**TASK STATEMENT**
List every year given as a four-digit number in the hillclimb article, naming each year once and in order of first appearance.

Both events have attracted fully subscribed field, 100 on the Esses and 90 on Sunday.
After spending last season running his own team with a young and promising in the Kumho V8 Touring Car Series for de-registered V8 Supercar’s, the urge to return to the wheel was too strong, so Barry dusted off his Lola T8750 in an attempt to achieve a long time dream.
“I’ve still got unfinished business in hillclimbs.” he said.
“After seven seasons of trying, I’m going back for an eighth attempt to win that elusive first Australian championship, and this is the start of that program.”
While he hasn’t won an Australian title, the Mudgee grazier, who spends three days a week on his property and the remainder running his own Doug Barry Specials business in Sydney, did win the NSW championship of 2012, and has finished runner-up on another five occasions.
Barry’s Lola has won four Australian titles, with its original Australian owner Alan Hamilton winning at Gippsland Park in 1989, and by West Australian Gary West also at Gippsland in 2004 and again at Bathurst in 2006.
Originally the Lola was raced in European Formula 3000 events as curtain raisers to Formula One GP’s, and the powerplant a V6 Buick which came from an IndyCar background in the United States.
Barry, who has always competed as a member of the Bathurst Light Car Club, has always had a local on his crew in fellow competitor Scott Tutton, who will be with him on this journey that they hope will reward them with a national title.
While he has never won that elusive title, Barry did come agonisingly close in 2012, at Bathurst on the Mountain Straight course when he finished second.
The event was a two-way battle between Barry in his Lola and Sydney driver Tim Edmondson behind the wheel of his fully imported Gould on the 1.7km Mountain Straight climb.
Edmondson had electric gremlins set in on his Gould GR55B on Saturday, and Barry took advantage of this and wrestled the Lola up the hill to the cheers of the crowd breaking the record on his every run, and looking as if his championship winning drought may have ended.
But on the final run of the two days of competition the British car fired and Edmondson made an incredible run to break the record and Barry’s heart as he blasted his way to a win against all odds
“That’s motor racing,” Barry said of that championship/
“To be leading the event until the last run of the weekend and then get beaten was soul destroying at the time, but we were beaten by a better car and driver on the day.”
This weekend was the start of his program which he hopes will see him finally win the elusive championship at Bryant Park in Victoria from October 27-30.
Following the dual Bathurst rounds, the Barry team will compete in the third round at Kempsey’s Mt Cooperabung, but after that he has not made a decision on whether he will compete in all rounds.
“I know we’re going to Kempsey, but after that I’m not sure except that we’re going to Bryant Park in July for a Victorian state round, in what will effectively be a test weekend.
“We’ve got a new nose-cone we’re going to test this weekend, and we’re building a bigger rear wing for the Bryant Park event.
Pitted against Barry on the weekend was the strongest field assembled at Bathurst for some time, headed by Sydney’s Malcolm Oastler, a former Formula One race engineer who was victorious in both 2015 Bathurst rounds ahead of clinching the NSW and Australian championships.
Outright record holder on both the Esses and Mountain Straight courses and four time NSW champion as well as the 2012 national title holder, Tim Edmondson was back in the Gould GR55B, while Queenslander Dean Tighe has made the trip south and will be a threat in his Dallara D375.
On his last racing visit to a NSW state title round he won last year’s final ever hillclimb at Newcastle’s Mattara climb.

**DATASET CONTENT**
Lattice="6.0144 -5.2253 -5.2696 6.0144 5.2253 -5.2696 3.4302 0 10.5104" pbc="T T T"
O 8.544 0.907 -7.089
Zr 10.271 -0.235 -6.81
Zr 7.329 2.431 -6.363
Zr 7.341 -2.873 -6.349
O 9.066 -1.729 -6.081
O 10.916 1.282 -5.417
O 11.396 -1.271 -5.151
O 6.246 -1.237 -5.152
O 6.25 4.019 -5.138
O 8.05 -3.48 -4.454
O 8.09 1.756 -4.445
Zr 9.76 -2.426 -4.18
Zr 9.815 2.846 -4.181
Zr 12.055 0.209 -3.757
Zr 6.909 0.225 -3.746
O 8.64 -0.861 -3.452
O 5.455 -3.971 -2.819
O 5.344 1.325 -2.762
O 10.476 1.347 -2.779
O 5.828 -1.379 -2.528
O 10.964 -1.343 -2.521
O 5.797 3.829 -2.484
O 12.803 0.878 -1.854
O 7.706 -4.364 -1.789
O 2.54 0.872 -1.839
O 7.664 0.866 -1.818
Zr 4.254 -0.232 -1.549
Zr 9.401 -0.219 -1.539
Zr 14.579 -0.184 -1.531
Zr 6.492 -2.849 -1.133
Zr 6.474 2.388 -1.108
O 3.063 -1.732 -0.81
O 8.22 -1.748 -0.833
O 8.222 3.483 -0.827
O 4.909 1.26 -0.127
O 10.064 1.272 -0.132
O 5.398 -1.273 0.1
O 10.54 -1.265 0.11
O 7.24 -3.499 0.793
O 7.245 1.734 0.808
O 12.4 1.724 0.786
Zr 8.974 -2.399 1.092
Zr 8.967 2.847 1.095
Zr 6.054 0.226 1.508
Zr 11.204 0.227 1.523
O 7.775 -0.888 1.805
O 12.914 -0.889 1.813
O 2.596 -0.844 1.82
Mn 1.022 0.152 1.78
O 7.775 4.347 1.806
O 9.666 -3.899 2.446
O 4.483 1.334 2.5
O 9.629 1.352 2.499
O 4.943 -1.348 2.724
O 10.098 -1.348 2.739
O 10.119 3.887 2.725
O 6.817 0.895 3.414
Zr 3.415 -0.222 3.743
Zr 8.538 -0.22 3.725
Zr 5.629 -2.84 4.147
Zr 5.642 2.407 4.144
O 7.312 -1.692 4.441
O 7.35 3.525 4.443
O 9.074 -3.82 4.965
O 4.072 1.275 5.121
O 9.203 1.292 5.121
O 4.533 -1.267 5.367
O 6.412 1.737 6.043
Zr 8.162 -2.452 6.322
Zr 8.15 2.884 6.346
Zr 5.24 0.222 6.759
O 6.939 -0.911 7.064

A periodic cell (MnO48Zr23, charge -3, atomic moments summing to 2.1 μB), relaxed in r2SCAN:
72
Lattice="6.0144 -5.2253 -5.2696 6.0144 5.2253 -5.2696 3.4302 0 10.5104" pbc="T T T"
O 8.498 0.845 -7.048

**PROBLEM SOLUTION**
2012, 1989, 2004, 2006, 2015